Easily the best lamb shawarma and falafel in the Westfjords (and likely also the only one).

The sleepy town of Isajafour (which I now realize I always spell a bit differently; naming an Icelandic town when translated to English is a bit like spelling out Hanukah) receives several massive, multi-thousand filled cruise ships a week. There is simply nowhere for all these tourists to go so they mostly wander the streets in a kind of daze. We made like the locals and drove a few minutes and one tunnel (this one had two lanes) away to the next town where we hit up the local pool.

Downtown Isajafour. Population about 2,600.

Local pool customs are pretty rigid. Shoes off by the reception area. Then a naked and more public than you wish shower in the locker room before heading outside where there will likely be more pools than lounge chairs. Among those pools will be one filled with ice water. Seated there may be an older Icelandic man who will appear content despite his choice of bathing in the worst pool possible. Sometimes he may motion to his friends who will ignore him.

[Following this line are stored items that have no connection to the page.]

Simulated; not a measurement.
{"formula": "GaAs", "space_group": "F-43m", "property": "point defect", "of": {"defect": "interstitial Ga"}, "method": {"name": "HSE06 supercell at one k-point, with the atoms relaxed from where r²SCAN left them after a search in PBEsol, and corrected for its size, with r²SCAN's changes of energy in a larger supercell of 128 atoms", "program": "VASP 6.6.1, with our DFT code for the band gap and the permittivities, and pydefect 0.10.1 for the correction", "known_error": "This sort of defect wasn't checked systematically, but donors' levels deeper than 0.1 eV were 0.3 eV from measured ones on average, and anion vacancies' 0.5 eV; those tests had no larger supercell and no relaxation in the hybrid."}, "notes": ["Each charge's spin was chosen in PBEsol, at a k-point that splits degenerate levels, so a higher one may be the true one. Only the nearest neighbours are listed, so longer bonds may be left out.", "A shallow level's depth isn't the hybrid's own, since the model takes its mass and permittivity from the study in r²SCAN."], "caution": "Some of these results are doubtful; see the notes after them.", "structure": {"cell": {"a": 5.666}, "sites": [["Ga", "4a", 0, 0, 0], ["As", "4c", 0.25, 0.25, 0.25]], "relaxed_in": "r²SCAN", "starting_structure": "a measured one from the Crystallography Open Database"}, "values": {"host_band_gap_eV": 1.35, "further_charges_may_be_stable": true}, "ground_state": {"method": "r²SCAN", "program": "our DFT code", "energy_above_hull_meV_per_atom": 0, "magnetic_order": "none"}, "notes_on_the_results": {"notes": ["Charges from +3 to −1 were calculated, in a supercell of 54 atoms whose images lie 12.0 Å apart. There, at one mean-value k-point, away from Γ, VASP relaxed 13 defect structures with PBEsol, and then, with r²SCAN, the best at each charge that the defect held. A relaxation stops, often at its first step in the second functional, once it is predicted to gain under 4 meV more in the first or 8 meV in the second, and that gain is counted. One that runs out of steps may have up to 50 meV left. The size correction (after Kumagai and Oba) uses a static permittivity of 13.6.", "VASP then relaxed the perfect cell and five of the defect's structures in HSE06, on the same lattice. The perfect cell's atoms hardly moved. The valence-band top is the perfect cell's highest level, moved by r²SCAN's step from its k-point to the true top, and the gap of 1.4 eV is HSE06's by our DFT code.", "A charge of +2 isn't counted, since its last carriers may belong to the host, and stay near the defect only in so small a cell. But it may be a real state of the defect.", "With r²SCAN, VASP also relaxed the states that are stable or nearly so in a larger supercell, of 128 atoms whose images lie 16.0 Å apart, and corrected them likewise. That changed their energies by −0.04 eV at +2 and −0.06 eV at +1. HSE06 wasn't run in that cell, and its energies at those charges are given the same changes.", "As the Fermi level rises through the gap, the defect's charge seems to go from +2 to +1, then 0. (+2/+1) isn't settled, and came out 0.13 eV above the valence-band top and 1.23 eV below the conduction-band bottom. (+1/0) is shallow: no deeper state of its electron was found, and a hydrogen-like model with a calculated band mass of 0.072 free-electron masses binds it by under 0.01 eV. No negative state was found to be stable in the gap.", "Counting from the valence-band top, the study from r²SCAN's energies, in the same gap, has (+1/0) shallow, under 0.01 eV from the conduction-band bottom by a hydrogen-like model.", "At a charge of +2, with one unpaired electron and 34% of the atoms' spin on one Ga, it has 4 As at 2.50 to 2.54 Å and 6 Ga at 2.95 Å. At a charge of +1, it has 4 Ga at 2.62 Å and 6 As at 2.85 to 2.90 Å.", "The defect's own relaxation in HSE06 gained 0.01 eV at +3, 0.00 eV at +2, 0.01 eV at +1, 0.01 eV at 0 and 0.01 eV at −1.", "That near the valence-band top, and at so high a charge, (+2/+1) may not lie in the gap at all, given the error of the correction for the cell's size.", "The remaining notes are on the crystal's structure and ground state.", "At its size, the gap in r²SCAN is typically 20 to 40% too narrow, by our tests, and can be under half the real one."]}, "run_times": {"this_property": ["Our DFT code, r²SCAN single point (2 atoms, 6×6×6 k-mesh): 3 s on 4 vCPUs (AMD EPYC).", "Our DFT code, HSE06 single point with band energies (2 atoms, 7×7×7 k-mesh, bands at 1 k-point): 8 s on 16 vCPUs (AMD EPYC).", "Our DFT code, r²SCAN single point with band energies (2 atoms, 7×7×7 k-mesh, bands at 4 k-points): 4 s on 4 vCPUs (AMD EPYC).", "Our DFT code, r²SCAN DFPT Γ-point phonons, permittivity and Born charges with their ground state (2 atoms, 8×8×8 k-mesh, 8×8×8 k-mesh for the density and further k-points of its own for the field's response): 16 s on 4 vCPUs (Intel Xeon).", "pydefect, finite-size charge corrections, 22 runs: 2 to 3 s each on 4 vCPUs (AMD EPYC), summing to 48 s.", "Its runs, timed or not, include those on the perfect crystal, and the semilocal search for the defect's structures."]}}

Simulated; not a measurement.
{"formula": "AgZnVO4", "space_group": "I-4", "property": "point defect", "of": {"defect": "Al on Zn's site"}, "method": {"name": "DD-RSH-CAM supercell at one k-point, with the atoms held where r²SCAN left them after a search in PBEsol, and corrected for its size", "program": "VASP 6.6.1, with our DFT code for the band gap and the permittivities, and pydefect 0.10.1 for the correction", "known_error": "Seventeen donors' levels were 0.19 eV from measured ones on average, but the six deeper than 0.1 eV were 0.4 off and the worst 1.7."}, "notes": ["Charges from +1 to −1 were calculated, in a supercell of 56 atoms whose images lie 10.2 Å apart. There, at one mean-value k-point, away from Γ, VASP relaxed nine defect structures with PBEsol, and then, with r²SCAN, the best at each charge that the defect held. A relaxation stops, often at its first step in the second functional, once it is predicted to gain under 4 meV more in the first or 8 meV in the second, and that gain is counted. One that runs out of steps may have up to 50 meV left. The size correction (after Kumagai and Oba) uses a static permittivity of 7.2 to 9.7 by axis.", "VASP then ran DD-RSH-CAM on three of the defect's structures and on the perfect cell, with the atoms held. Those are the states that were stable in r²SCAN or might become so, and the hybrid hasn't tested any other charge. The valence-band top is the perfect cell's highest level, moved by r²SCAN's step from its k-point to the true top, and the gap of 5.6 eV is DD-RSH-CAM's by our DFT code. DD-RSH-CAM's share of exact exchange falls from 100% at short range to 26% at long range, which is the inverse of the crystal's electronic permittivity, and is half way between at 0.4 Å. Where a band edge is made of d levels whose shell isn't full, DD-RSH-CAM's gap can be far too wide: by 1 to 3 eV in the monoxides from MnO to NiO (Liu et al., 2020, J. Phys.: Condens. Matter 32, 015502). In our tests it is 0.7 eV too wide in TiO₂, whose shell is empty, and in LiCoO₂, whose cobalt has no moment, it is 6.5 eV where HSE06 gives 4.2.", "Only the nearest neighbours are listed, so longer bonds may be left out.", "The remaining notes are on the crystal's structure and ground state.", "r²SCAN puts Cu's and Ag's filled d levels too high, so such a compound's gap is typically 0.8 to 1.5 eV too narrow, and can close."], "caution": "Some of these results are doubtful; see the notes after them.", "structure": {"cell": {"a": 5.113, "c": 8.162}, "sites": [["Ag", "2a", 0, 0, 0], ["Zn", "2b", 0, 0, 0.5], ["V", "2c", 0, 0.5, 0.25], ["O", "8g", 0.1582, 0.2746, 0.3704]], "relaxed_in": "r²SCAN", "starting_structure": "a calculated one from the Alexandria database"}, "values": {"host_band_gap_eV": 5.61, "stable_charges": [1, 0], "further_charges_may_be_stable": true, "transition_levels": [{"charges": "+1/0", "above_valence_band_eV": 3.54, "below_conduction_band_eV": 2.07}]}, "ground_state": {"method": "r²SCAN", "program": "our DFT code", "energy_above_hull_meV_per_atom": 19, "magnetic_order": "none"}, "notes_on_the_results": {"notes": ["As the Fermi level rises through the gap, the defect's charge goes from +1 to 0. (+1/0) lies 3.54 eV above the valence-band top and 2.07 eV below the conduction-band bottom. No negative state was found to be stable in the gap.", "Counting from the valence-band top, the study from r²SCAN's energies, in HSE06's gap of 3.8 eV, has (+1/0) at 2.92 eV. That puts (+1/0) 0.85 eV below HSE06's conduction-band bottom. Not all of that study's levels are settled.", "At a charge of +1, it has 4 O at 1.78 Å, where Zn had 4 O at 1.94 Å. At a charge of 0, with one unpaired electron and 96% of the atoms' spin on one V, it has 4 O at 1.77 Å, where Zn had 4 O at 1.94 Å.", "At a charge of 0, DD-RSH-CAM leaves a force of 3.7 eV/Å, net of any in the perfect cell, on an atom, so that state might gain up to some tenths of an eV by relaxing.", "At a charge of −1 the extra electrons spread widely from each of the search's usual starting structures that settled in PBEsol, whose conduction band lies too low. So three distorted starting structures were relaxed again at a k-point where that band lies 0.24 eV higher. None gave a settled structure with those electrons localised in the gap. A DX centre isn't ruled out."]}, "run_times": {"this_property": ["Our DFT code, r²SCAN DFPT permittivity and Born charges with their ground state (7 atoms, 128 k-points, further k-points of its own for the field's response): 15 s on 4 vCPUs (Intel Xeon).", "Our DFT code, RPA@r²SCAN dielectric matrix at one q-point with its ground state (7 atoms, 9 k-points, 958 empty bands, 150 eV screening cutoff): 13 s on 16 vCPUs (Intel Xeon).", "Our DFT code, DD-RSH-CAM single point (7 atoms, 5×5×5 k-mesh): 22 s on 16 vCPUs (Intel Xeon).", "Our DFT code, DD-RSH-CAM's screened stand-in single point with band energies, 2 runs (7 atoms, 5×5×5 k-mesh): 38 s (bands at 1 k-point) and 61 s (bands at 3 k-points) on 16 vCPUs (Intel Xeon).", "Our DFT code, r²SCAN single point (7 atoms, 5×5×5 k-mesh): 8 s on 4 vCPUs (Intel Xeon).", "Our DFT code, HSE06 single point with band energies (7 atoms, 5×5×5 k-mesh, bands at 3 k-points): 27 s on 16 vCPUs (AMD EPYC).", "Our DFT code, r²SCAN single point with band energies (7 atoms, 6×6×6 k-mesh, bands at 4 k-points): 11 s on 4 vCPUs (Intel Xeon).", "Our DFT code, r²SCAN DFPT Γ-point phonons, permittivity and Born charges with their ground state (7 atoms, 128 k-points, further k-points of its own for the field's response): 17 s on 16 vCPUs (AMD EPYC).", "pydefect, finite-size charge corrections, 11 runs: 2 s each on 4 vCPUs, summing to 22 s.", "Its runs, timed or not, include those on the perfect crystal, and the semilocal search for the defect's structures."]}}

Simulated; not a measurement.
{"formula": "Y8MgS4", "space_group": "I4/m", "property": "relaxed structure and formation energy", "method": {"name": "r²SCAN+rVV10", "program": "dft"}, "notes": ["A learned potential took the relaxation's first steps, and DFT finished it. No distortion of lower symmetry was looked for, except any that an order of spins or orbitals brings, so the crystal may be unstable against one.", "The hull is built from a list of measured and predicted phases of these elements, in the same method. Most of those were relaxed by a learned potential and then loosely by DFT, which in a few left the potential's cell as it was.", "In our tests the cohesive energies of 22 transition metals missed by 0.4 eV per atom on average, and a compound carries its elements' errors in proportion.", "The states at the Fermi level are averaged over about 0.1 eV.", "A label such as Y1 counts that element's sites, in the structure's order.", "Our list of phases has no other structure of this formula, so none was compared."], "values": {"formation_energy_eV_per_atom": -1.388, "energy_above_hull_meV_per_atom": 55, "cohesive_energy_eV_per_atom": 5.15, "band_gap_eV": 0.0, "states_at_fermi_level_per_eV_per_atom": 0.61, "unenhanced_sommerfeld_coefficient_mJ_per_K2_per_mol_of_atoms": 1.43, "density_g_per_cm3": 4.3, "volume_Å3_per_atom": 25.63, "magnetic_order": "none", "dimensions_of_bonding": 3, "is_polar": false, "nearest_neighbours_Å": {"Y–S": 2.69, "Y–Mg": 3.38}, "neighbours": {"Y1": "3 S (1 at 2.69 and 2 at 2.71 Å) and 4 Y at 3.63 Å", "Y2": "3 S (2 at 2.74 and 1 at 2.81 Å) and 2 Mg at 3.38 Å [YS₃, with angles of 78 and 90°]", "Mg": "8 Y at 3.38 Å", "S": "6 Y at 2.69 to 2.81 Å [SY₆ octahedron, angles 85 to 102°]"}, "shortest_distances_of_other_pairs_Å": {"Mg–Mg": 3.87}, "lowest_mixture_of_other_formulas": [{"formula": "Y6S5", "space_group": "C2/m", "share_of_atoms": 0.677, "formation_energy_eV_per_atom": -2.107, "structure_is_from": "Alexandria"}, {"formula": "Y", "share_of_atoms": 0.169}, {"formula": "YMg", "space_group": "Pm-3m", "share_of_atoms": 0.154, "formation_energy_eV_per_atom": -0.111, "structure_is_from": "the Materials Project"}], "energy_above_that_mixture_meV_per_atom": 55}, "structure": {"cell": {"a": 13.128, "c": 3.866}, "sites": [["Y", "8h", 0.0449, 0.3408, 0], ["Y", "8h", 0.3337, 0.3704, 0], ["Mg", "2a", 0, 0, 0], ["S", "8h", 0.1579, 0.689, 0]], "relaxed_in": "r²SCAN+rVV10", "before_relaxation": {"source": "a calculated one from the Alexandria database", "space_group": "I4/m", "cell": {"a": 13.194, "c": 3.871}, "sites": [["Y", "8h", 0.0445, 0.3404, 0], ["Y", "8h", 0.3331, 0.3691, 0], ["Mg", "2a", 0, 0, 0], ["S", "8h", 0.1576, 0.6884, 0]]}}, "notes_on_the_results": {"notes": ["Through its 3 S, Y1 shares an edge with 1 Y, and corners with 13 Y (Y–S–Y 85 to 173°). Through its 3 S, Y2 shares edges with 3 Y, and corners with 9 Y (Y–S–Y 85 to 173°). That count leaves out Mg.", "The formation energy is relative to hcp Y (ferromagnetic in r²SCAN+rVV10, unlike the real metal; the moments lower that metal by about 40 meV per Y atom), hcp Mg and orthorhombic S₈.", "No lower state came from starting with parallel or opposed spins. The first, coarse run had moments, which died in the relaxation."], "on_the_method": {"known_error": "On compounds with a large volume per atom in our tests, it missed measured formation enthalpies by 0.06 eV per atom and volumes by 1.7% on average. Its competing phases and elements may have used any of our builds. Put on one zero, their energies agreed within 0.13 meV per atom in nine of ten, but about one magnetic run in fifty ended in another state."}}, "run_times": {"relaxation_and_ground_state": ["The learned potential PET-MAD, first guess at the structure, which DFT may not use (13 atoms): 15 s on 4 vCPUs (AMD EPYC).", "r²SCAN+rVV10 single point, 2 runs (13 atoms): 9 s (96 k-points, light settings) and 20 s (24 k-points, spin-polarised) on 4 vCPUs (AMD EPYC).", "r²SCAN+rVV10 single point, 9 runs: from 10 s (13 atoms, 324 k-points) to 2.9 min (26 atoms, 48 k-points, spin-polarised, light settings) on 16 vCPUs, summing to 6.0 min.", "r²SCAN+rVV10 relaxation, 2 runs (13 atoms, 135 k-points, spin-polarised, 5 steps): 25 to 33 s each on 16 vCPUs (AMD EPYC).", "r²SCAN+rVV10 single point with band energies (13 atoms, 135 k-points, bands at 114 k-points): 12 s on 16 vCPUs (AMD EPYC).", "Together these used 2.0 vCPU-hours."]}}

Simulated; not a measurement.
{"formula": "CaMgSiO4", "space_group": "Pnma", "property": "a first look at the mean thermal expansion and, from orthorhombic up, each axis's", "method": {"name": "quasi-harmonic phonons in a learned potential, starting from the crystal as relaxed in r²SCAN", "program": "the learned potential PET-OMAD", "settings": {"potential": "PET-OMAD"}, "run_in": "PET-OMAD", "by_quantity": ["bulk modulus: PET-OMAD, Reuss's bound at 300 K, on a structure that the potential relaxed and DFT didn't", "Grüneisen parameter: PET-OMAD, quasi-harmonic to first order, on a structure that the potential relaxed and DFT didn't, at 300 K", "heat capacity: PET-OMAD, quasi-harmonic to first order, at constant pressure, on a structure that the potential relaxed and DFT didn't, at 300 K", "linear thermal expansion: PET-OMAD, quasi-harmonic to first order, on a structure that the potential relaxed and DFT didn't, at 300 K; a mean over directions", "mean linear thermal expansion: PET-OMAD, quasi-harmonic to first order, on a structure that the potential relaxed and DFT didn't; a mean over directions"], "in_general": "The potential, not DFT, relaxes the crystal, whose phonons are calculated with it pulled and pushed. Grüneisen's relation gives the expansion, at the volume of 0 K. A potential's phonons can change erratically with strain. Which axis expands most is often wrong. The potential gives the forces and stresses. Our own scripts relax the crystal and take its compliance and force constants by finite differences, phonopy interpolates those, and the scripts sum over the modes.", "caveats": ["In our test PET-OMAD ranked the axes rightly for only 11 of 22 crystals. It leaves out electrons, spins, defects, melting and other changes of phase, and any anharmonicity beyond the modes' shift with strain.", "This first-order formula was chosen here over the full quasi-harmonic one because it matched measured expansions better, and this crystal may have been among those compared."]}, "caution": "Some of these results are doubtful; see the notes after them.", "structure": {"cell": {"a": 11.091, "b": 6.366, "c": 4.815}, "sites": [["Ca", "4c", 0.2236, 0.25, 0.4777], ["Mg", "4a", 0, 0, 0], ["Si", "4c", 0.4194, 0.25, 0.911], ["O", "4c", 0.0518, 0.25, 0.7476], ["O", "4c", 0.4232, 0.25, 0.2469], ["O", "8d", 0.1469, 0.5448, 0.2723]], "relaxed_in": "r²SCAN", "starting_structure": "a measured one from the Crystallography Open Database"}, "values": {"mean_linear_thermal_expansion_at_300_K_by_a_learned_potential_in_10⁻⁶/K": 9.3, "mean_linear_thermal_expansion_from_300_to_1000_K_by_a_learned_potential_in_10⁻⁶/K": 11.1, "mean_Grüneisen_parameter_at_300_K_by_a_learned_potential": 1.16, "thermal_pressure_coefficient_at_300_K_by_a_learned_potential_in_MPa/K": 2.8, "Reuss_bulk_modulus_at_300_K_by_a_learned_potential_in_GPa": "98.3 (and 104.7 at 0 K without vibrations)", "heat_capacity_at_constant_pressure_at_300_K_by_a_learned_potential_in_J/(K·mol_of_atoms)": 18.0, "thermal_expansion_along_a_at_300_K_by_a_learned_potential_in_10⁻⁶/K": 7.9, "thermal_expansion_along_b_at_300_K_by_a_learned_potential_in_10⁻⁶/K": 12.4, "thermal_expansion_along_c_at_300_K_by_a_learned_potential_in_10⁻⁶/K": 7.7}, "notes_on_the_results": {"notes": ["Thermal expansion, quasi-harmonic to first order, in the learned potential PET-OMAD, which learned PBEsol. The potential itself relaxed the crystal, to 12.11 Å³ per atom, and every value here is for that structure, which DFT didn't relax. The phonons are on a dense mesh, with the crystal pulled and pushed a little. The axes are those of its cell in Pnma, with a = 11.07, b = 6.35 and c = 4.82 Å. The values along them are very unsure: the length of our pulls alone can part two equivalent directions by 10 × 10⁻⁶/K, as it did when hcp Zr was treated as orthorhombic. In our test PET-OMAD ranked the axes rightly for only 11 of 22 crystals. It leaves out electrons, spins, defects, melting and other changes of phase, and any anharmonicity beyond the modes' shift with strain.", "At 300 K the mean linear coefficient is 9.3 × 10⁻⁶/K: 7.9 along a, 12.4 along b and 7.7 along c. The mean coefficient is 3.2 at 100 K, 7.4 at 200 K, 10.3 at 400 K, 10.8 at 500 K, 11.4 at 700 K, 11.7 at 1000 K and 11.9 at 1300 K, and averages 11.1 from 300 to 1000 K. The modes and the stiffness are kept as at 0 K, so a real crystal's coefficient usually rises further when hot.", "At 300 K the coefficient is the mean Grüneisen parameter, 1.16, times the heat capacity, 2.42 J/(K cm³), over three times the bulk modulus, 100.4 GPa by Reuss's bound, all at the volume that zero-point motion gives at 0 K. The first two multiply to the thermal pressure coefficient, by which the pressure rises at fixed volume: 2.80 MPa/K.", "The lowest third of the modes, at 191 cm⁻¹ on average and with 40% of their kinetic energy on O, have a Grüneisen parameter of 1.12, and add 3.9 × 10⁻⁶/K to the mean coefficient. For the middle third (355 cm⁻¹, 60% on O) those are 1.51 and 4.4, and for the highest (715 cm⁻¹, 71% on O) 0.60 and 1.0.", "If the cell were held, the thermal pressure would grow by 2.46 along a, 3.20 along b and 2.93 along c, in MPa/K. The compliances that turn that into strain, at the volume of 0 K, are S₁₁ = 9.04, S₂₂ = 7.83, S₃₃ = 5.52, S₁₂ = −3.25, S₁₃ = −1.37 and S₂₃ = −1.59 per TPa.", "Zero-point motion changes the static crystal's volume by +0.94%, and warming to 300 K by a further +0.45%. That takes the bulk modulus from the static crystal's 104.7 GPa to 98.3. The heat capacity at 300 K is 17.8 J/(K·mol of atoms) at constant volume, and 18.0 at constant pressure."], "on_the_method": {"caveats": ["The phonons are on a dense mesh, with the crystal pulled and pushed a little. The axes are those of its cell in Pnma, with a = 11.07, b = 6.35 and c = 4.82 Å. The values along them are very unsure: the length of our pulls alone can part two equivalent directions by 10 × 10⁻⁶/K, as it did when hcp Zr was treated as orthorhombic."]}}, "run_times": {"this_calculation": ["The learned potential PET-OMAD, relaxation (28 atoms): 10 s on 4 vCPUs (AMD EPYC).", "The learned potential PET-OMAD, relaxation, and quasi-harmonic phonons in supercells (28-atom unit cell): 9.0 min on 4 vCPUs (AMD EPYC).", "Together these used 37 vCPU-minutes."]}}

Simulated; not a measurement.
{"formula": "ScCrI6", "space_group": "P-31m", "property": "relaxed structure and formation energy", "method": {"name": "r²SCAN+U+rVV10 (U = 1 eV on Cr)", "program": "our DFT code", "known_error": "On oxides and halides with a U in our tests, it missed measured formation enthalpies by 0.03 eV per atom and volumes by 2% on average. Its competing phases and elements may have used any of our builds. Put on one zero, their energies agreed within 0.13 meV per atom in nine of ten, but about one magnetic run in fifty ended in another state."}, "notes": ["A learned potential took the relaxation's first steps, and DFT finished it. No distortion of lower symmetry was looked for, except any that an order of spins or orbitals brings, so the crystal may be unstable against one.", "The values with spin–orbit coupling rest on a further run, with no atom moved and the spins started along c. All the others leave it out. In our tests on six compounds, our DFT code and VASP differed by 0.01 eV per atom on average in the coupling's effect on the formation energy.", "The hull is built from a list of measured and predicted phases of these elements, in the same method. Most of those were relaxed by a learned potential and then loosely by DFT, which in a few left the potential's cell as it was.", "The energies of the metals with a U, and of O₂, F₂ and Cl₂, each have a shift that is fitted to measured formation enthalpies.", "Our list of phases has no other structure of this formula, so none was compared.", "Its gap is called direct or indirect in the zone of the magnetic cell, which is twice as large as the crystal's primitive cell and folds its bands.", "In our tests on five chlorides and bromides, the gap in r²SCAN with a U was up to 1.5 eV too narrow.", "With spin–orbit coupling a gap in r²SCAN+U+rVV10 is usually too narrow, so it needn't be nearer the real one than the gap without.", "r²SCAN+U+rVV10 can choose the wrong magnetic order, or give one to a crystal that really has none."], "values": {"formation_energy_eV_per_atom": -0.961, "energy_above_hull_meV_per_atom": 40, "band_gap_eV": 1.18, "gap_is_direct": false, "least_direct_gap_eV": 1.23, "density_g_per_cm3": 4.77, "volume_Å3_per_atom": 37.34, "magnetic_order": "antiferromagnetic", "kind_of_order_is_decided_in_this_method": true, "net_moment_μB_per_formula_unit": 0.0, "formation_energy_with_spin_orbit_eV_per_atom": -0.947, "band_gap_with_spin_orbit_eV": 1.0, "dimensions_of_bonding": 1, "is_polar": false, "nearest_neighbours_Å": {"Cr–I": 2.76, "Sc–I": 2.86}, "neighbours": {"Sc": "6 I at 2.86 Å [ScI₆ octahedron, angles 85 to 95°]", "Cr": "6 I at 2.76 Å [CrI₆ octahedron]", "I": "1 Cr at 2.76 Å and 1 Sc at 2.86 Å (Cr–I–Sc 74°)"}, "shortest_distances_of_other_pairs_Å": {"Sc–Cr": 3.4}, "lowest_mixture_of_other_formulas": [{"formula": "CrI3", "space_group": "P3_112", "share_of_atoms": 0.5, "formation_energy_eV_per_atom": -0.566, "structure_is_from": "the Materials Project"}, {"formula": "ScI3", "space_group": "R-3", "share_of_atoms": 0.5, "formation_energy_eV_per_atom": -1.437, "structure_is_by_analogy": true}], "energy_above_that_mixture_meV_per_atom": 40}, "structure": {"cell": {"a": 7.124, "c": 6.798}, "sites": [["Sc", "1a", 0, 0, 0], ["Cr", "1b", 0, 0, 0.5], ["I", "6k", 0.3145, 0, 0.2625]], "relaxed_in": "r²SCAN+U+rVV10 (U = 1 eV on Cr)", "before_relaxation": {"source": "a calculated one from the Alexandria database", "space_group": "C2/m", "cell": {"a": 7.703, "b": 13.488, "c": 6.853, "beta": 90.63}, "sites": [["Sc", "2a", 0, 0, 0], ["Cr", "2c", 0, 0, 0.5], ["I", "4i", 0.2905, 0, 0.739], ["I", "8j", 0.1453, 0.1436, 0.2666]]}}, "notes_on_the_results": {"notes": ["The crystal's relaxation began in space group C2/m with 8 atoms in the primitive cell, and ended within 0.03 Å of the higher symmetry of space group P-31m.", "Through its 6 I, Sc shares faces with 2 Cr. Through its 6 I, Cr shares faces with 2 Sc.", "The strongest bonds, judged by their lengths, form chains, and the shortest contact between those is I–I at 4.17 Å.", "The formation energy is relative to hcp Sc (ferromagnetic in r²SCAN+rVV10, unlike the real metal; the moments lower that metal by about 40 meV per Sc atom), Cr's fitted energy and solid I₂.", "Occupations of the d shells' natural orbitals, out of 1 for each spin, with U = 1 eV on Cr: Cr, majority 0.99 × 2, 0.98, 0.52 × 2 and minority 0.24 × 2, 0.07, 0.06 × 2."]}, "run_times": {"relaxation_and_ground_state": ["The learned potential PET-OMat, first guess at the structure, which DFT may not use (8 atoms): 10 s on 4 vCPUs (AMD EPYC).", "Our DFT code, r²SCAN+U+rVV10 single point, 5 runs (spin-polarised): from 20 s (8 atoms, 40 k-points, light settings) to 59 s (16 atoms, 16 k-points, light settings) on 4 vCPUs (Intel Xeon), summing to 3.2 min.", "Our DFT code, r²SCAN+U+rVV10 single point, 8 runs (spin-polarised, light settings): from 9 s (16 atoms, 45 k-points) to 31 s (16 atoms, 48 k-points) on 16 vCPUs, summing to 2.0 min.", "Our DFT code, r²SCAN+U+rVV10 relaxation, 6 runs (spin-polarised): from 9 s (8 atoms, 32 k-points, 3 steps) to 43 s (16 atoms, 80 k-points, 2 steps) on 16 vCPUs (Intel Xeon), summing to 2.8 min.", "Our DFT code, r²SCAN+U+rVV10 single point with band energies, 4 runs (16 atoms, spin-polarised): from 22 s (12 k-points, bands at 12 k-points) to 2.1 min (80 k-points, bands at 62 k-points) on 16 vCPUs (Intel Xeon), summing to 5.2 min.", "Our DFT code, r²SCAN+U+rVV10+SOC single point with band energies, 2 runs (16 atoms, 12 k-points): 45 s (bands at 12 k-points) and 73 s (with a search for the band edges over many further k-points) on 16 vCPUs (Intel Xeon).", "Together these used 3.4 vCPU-hours."]}}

Another rule is no photos. Which makes sense considering all the naked Icelandic children running around. Children here look after younger siblings who look after toddler siblings in a kind of nesting guardianship. It has a real 1950s feel with children allowed to roam and do things like squirt water in my eyes while I’m trying to soak up the sun. Sometimes the pools also have random niceties. Yesterday there was free coffee which people sipped at while soaking in steaming water.

Random waterfall picture

After the pool we headed into town to grab a couple beers at the only brewery in the Westfjords. There we saw our guide from yesterday (a Brit) who was talking to a Canadian and a woman from Honduras. Those three plus the incredibly nice Canadian working at the campground hint at a large international community of folks studying and working year round in Isajafoir. They likely come for the lifestyle, high wages and cheap graduate tuition (about $2000 a year). Many will stay in Iceland for as long as they can. For us though it is time to ship off. Three nights in this beautiful campground with amazing weather (super sunny, low wind and reasonable temps although very cold overnight) have done us good. If we don’t leave today we may end up looking for jobs here tomorrow.